Axle link for a motor vehicle

Abstract

An axle link for a motor vehicle includes a body-side connecting element and a wheel-side connecting element. The connecting elements are connected to one another by a rod element, comprised of a metal rod and a reinforcement casing. The metal rod is made of a ductile material and is anchored in the reinforcement casing at the connecting elements. The reinforcement casing is made of a brittle material and has a predetermined breaking point at a longitudinal position between the connecting elements.

Claims

1. An axle link for a motor vehicle, comprising: a body-side connecting element; a wheel-side connecting element; and a rod element connecting the connecting elements to one another, said rod element comprising a metal rod and a reinforcement casing, said metal rod being made of ductile material and anchored at the connecting elements in the reinforcement casing, said reinforcement casing being made of a brittle material and having a predetermined breaking point at a longitudinal position between the connection elements.

2. The axle link of claim 1, wherein the reinforcement casing is made of fiber reinforced plastic.

3. The axle link of claim 1, wherein the reinforcement casing is made of carbon fiber reinforced plastic (CFRP).

4. The axle link of claim 1, wherein the metal rod has a circumference which increases from an anchor point of the metal rod at one of the connecting elements to the predetermined breaking point and decreases from the predetermined breaking point to an anchor point at the other one of the connection elements.

5. The axle link of claim 1, wherein the material of the metal rod and the material of the reinforcement casing are selected such that a force to pull apart the metal rod in relation to the reinforcement casing is adjustable.

6. The axle link of claim 5, wherein the force is adjustable between a large force, caused by rough surfaces on the metal rod and/or the reinforcement casing, a smaller force, caused by polished surfaces on the metal rod and/or the reinforcement casing, and a minimum force, caused by application of oil on the surfaces of the metal rod and/or the reinforcement casing.

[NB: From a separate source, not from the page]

Estimates, from a fitted model

# ML-estimated Debye temperature [K]
Pr3In0.99Ga0.01O: 242
tetragonal Ca5Ge4Bi5 (space group P4nc): 189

7. The axle link of claim 1, wherein an anchor point of the metal rod at each of the connecting elements is formed by a thickening which is molded onto the metal rod.

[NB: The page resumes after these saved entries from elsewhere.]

Crystal; Space group; System; Theory; Remark; (1+/0) donor level above the valence band [eV]
LiBrO4·3H2O; P63mc; C on O's site; ML-r2SCAN with HSE06 band edges; further charges may be stable; 2.86
NaPO₃NH₃; P6₃, #173; oxygen-site fluorine (F_O); ML-r2SCAN with HSE06 band edges; further charges may be stable; 4.76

1. CaCdPt₃O₈ (R3̄m, rhombohedral): ML-DFT (r2SCAN) highest phonon frequency ω_max 639 1/cm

Predictions of a model fitted to DFT (not simulated directly).

hexagonal Ba3AsRu2O9 (space group P63/mmc), As_Ru–Ru_As double antisite, charge: 0 | ML-r2SCAN+U | E_f (close antisite pair) 1.56 eV
amorphous La0.42Si0.36Ti0.13Sr0.09O1.7 | ML-DFT-r2SCAN (remark: a learned potential made the glass) | estimated band gap including tail states 3.74 eV
monoclinic Rb2ZrMo3O12 (space group C2/c) | ML-DFT-r2SCAN | effective mass (holes) 9.7 m_e
amorphous SiO2/HfO2 stack with an oxide layer whose cations are 75% ytterbium and 25% dysprosium | ML-DFT-r2SCAN (remark: a learned potential made the glass; this method failed a lab check; the HfO2 is largely crystalline) | threshold voltage shift -0.300 V
trigonal Ca2HfO4 (space group P3m1) | ML-DFT-r2SCAN | shear modulus of elasticity 51 GPa
amorphous B0.52Ge0.26Si0.16Ca0.06O1.68 | ML-r2SCAN+rVV10 (remark: a learned potential made the glass) | ρ 2.60 g/cm3
Im-3m Mo(100) on Pm-3m BaSnO3(100) | ML-r2SCAN+rVV10 (remark: this method failed a lab check) | work of separation per unit area 3.20 J m-2
amorphous As24Ge10Si66 | ML-r2SCAN with HSE06's shift (remark: a learned potential made the glass; this method failed a lab check) | estimated Tauc optical gap 1.25 eV
orthorhombic SrCuScSe2S (space group Cmcm), point defect Mn_{Sr} | ML-r2SCAN with HSE06 band edges (remark: further charges may be stable) | transition level ε(0/-1) measured from the VBM 1.51 eV
Sr2Al6O11 (space group P21/c) | ML-DFT-r2SCAN | electronic part of the relative permittivity at the r²SCAN level 2.80
BiAlF6 (space group P-31c) | ML-DFT-r2SCAN | estimated band-gap energy 6.06 eV
LaAlTe3 (space group C2/m), Eu on La's site, in the growth that favours it most | ML-r2SCAN+rVV10 with HSE06 band edges (remark: further charges may be stable) | defect formation energy with E_F halfway between the VBM and CBM 0.24 eV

8. The axle link of claim 1, wherein the metal rod is designed as a hollow body which is dimensioned such as to collapse when subject to rupture stress and to thereby lose a connection to the reinforcement casing.

Description

BRIEF DESCRIPTION OF THE DRAWING

(1) In the description, in the claims and in the drawing, the terms used in the below list of reference signs and associated reference signs are used. In the drawing:

(2) FIG. 1 shows a section through an embodiment of the axle link according to the invention.

DETAILED DESCRIPTION OF PREFERRED EMBODIMENTS

(3) According to FIG. 1, the axle link 2 according to the invention has a body-side connecting element 4 and a wheel-side connecting element 6, configured for attachment of a link 18. The two connecting elements 4, 6 are connected to one another by a rod member 8 comprised of a metal rod 10 and a reinforcement casing 12. The metal rod 10 is made of a ductile material and is anchored in the vicinity of the connecting elements 4, 6 in the reinforcement casing 12 by thickenings 14, 16 molded onto the metal rod 10.

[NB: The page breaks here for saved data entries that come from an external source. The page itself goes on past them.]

Output of a DFT surrogate for real and hypothetical materials (not simulated directly):

We ran ML-r2SCAN+rVV10 on CsNb3Ni3Sb2F31 [P21/c] and found that its predicted energy gap is 1.10 eV.
We ran ML-r²SCAN on the NaTh2AgAs2O2(110) surface [P-4m2] and found that its surface energy σ is 0.96 J m⁻².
In0.54Al0.37Ge0.05Si0.04O1.545 glass | ML-r2SCAN with HSE06's shift (remark: a learned potential made the glass; this method failed a lab check) | predicted band gap energy by the Tauc method 2.99 eV
monolayer SnSe on Zr(0001) | ML-r2SCAN+rVV10 | unrelaxed W_sep 4.22 J/m^2
InAs0.8125P0.1875/InAs0.5Sb0.5 on GaSb(110) | ML-HSE06 + spin-orbit coupling (remark: this method failed a lab check) | barrier height for holes going from InAs0.8125P0.1875 to InAs0.5Sb0.5 -0.58 eV
CuY3GeSe7 (No. 173), copper-on-yttrium antisite (Cu_Y) | ML-HSE06 (remark: further charges may be stable) | (0/−1) CTL above the VBM 0.21 eV
zinc tungstate (No. 13) | ML-r2SCAN | direction-averaged coefficient of linear thermal expansion (CLTE) at room temperature 8.4 ×10⁻⁶ K⁻¹
BeLi4H6 (No. 9) | ML-r2SCAN | mh* 2.19 m_e
ML WSi2N4/Mo(100) | ML-r2SCAN+rVV10 | unrelaxed W_sep 1.01 J/m^2
Sc2O2S(0001)/Li2S(110) stack | ML-r2SCAN+rVV10 (remark: this method failed a lab check) | separation work 0.60 J/m^2
ScCrFe2O6 (No. 148) | ML-r2SCAN+U | effective mass of electrons 5.4 m_e
Al3Sc(111)/orthorhombic perovskite-type LaGaO3(100) interface | ML-r2SCAN+rVV10 with HSE06 band edges | Ec − EF at the interface 1.50 eV
dysprosium(III) selenide (No. 15) | ML-r2SCAN (remark: without LO-TO splitting) | highest optical phonon frequency at Γ 201 1/cm
VBe2AsO7 (No. 162) | ML-r2SCANh | electronic dielectric constant 4.94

(4) The reinforcement casing 12 is provided to ensure the necessary rigidity and strength of the axle link 2 in normal operation. For that purpose, the reinforcement casing 12 is made of a brittle material, in particular of carbon fiber reinforced plastic (CFRP casing). The reinforcement casing 12 has finally a predetermined breaking point 20 where the axle link 2 according to the invention breaks in the presence of an overload.

(5) In the illustrated exemplary embodiment of the axle link 2, the circumference of the metal rod 10 increases from the anchor point or thickening 14 at the connecting element 4 to the predetermined breaking point 20 and decreases from the predetermined breaking point 20 to the wheel-side connecting element 6. As an alternative, a reverse profile of the circumference of the metal rod 10 can be selected when, for example, the location of the metal rod 10 with the smallest circumference should serve as predetermined breaking point 20 of the metal rod 10.

(6) The force, required to pull apart the metal rod 10 in relation to the reinforcement casing 12, can be adjusted in various ways, in particular by the friction pairing of the materials of the metal rod 10 and the reinforcement casing 12. The force may, for this purpose, be adjusted between a large force, caused by rough surfaces on metal rod 10 and/or the reinforcement casing 12, and a smaller force, caused by polished surfaces on the metal rod 10 and/or the reinforcement casing 12, and a minimum force, caused by the application of oil on the surfaces of the metal rod 10 and/or reinforcement casing 12.

(7) From the standpoint of adjusting the force to pull apart the components, the metal rod 10 may also be configured as a hollow body (not shown), which collapses when subject to rupture stress and thus loses the connection to the reinforcement casing 12.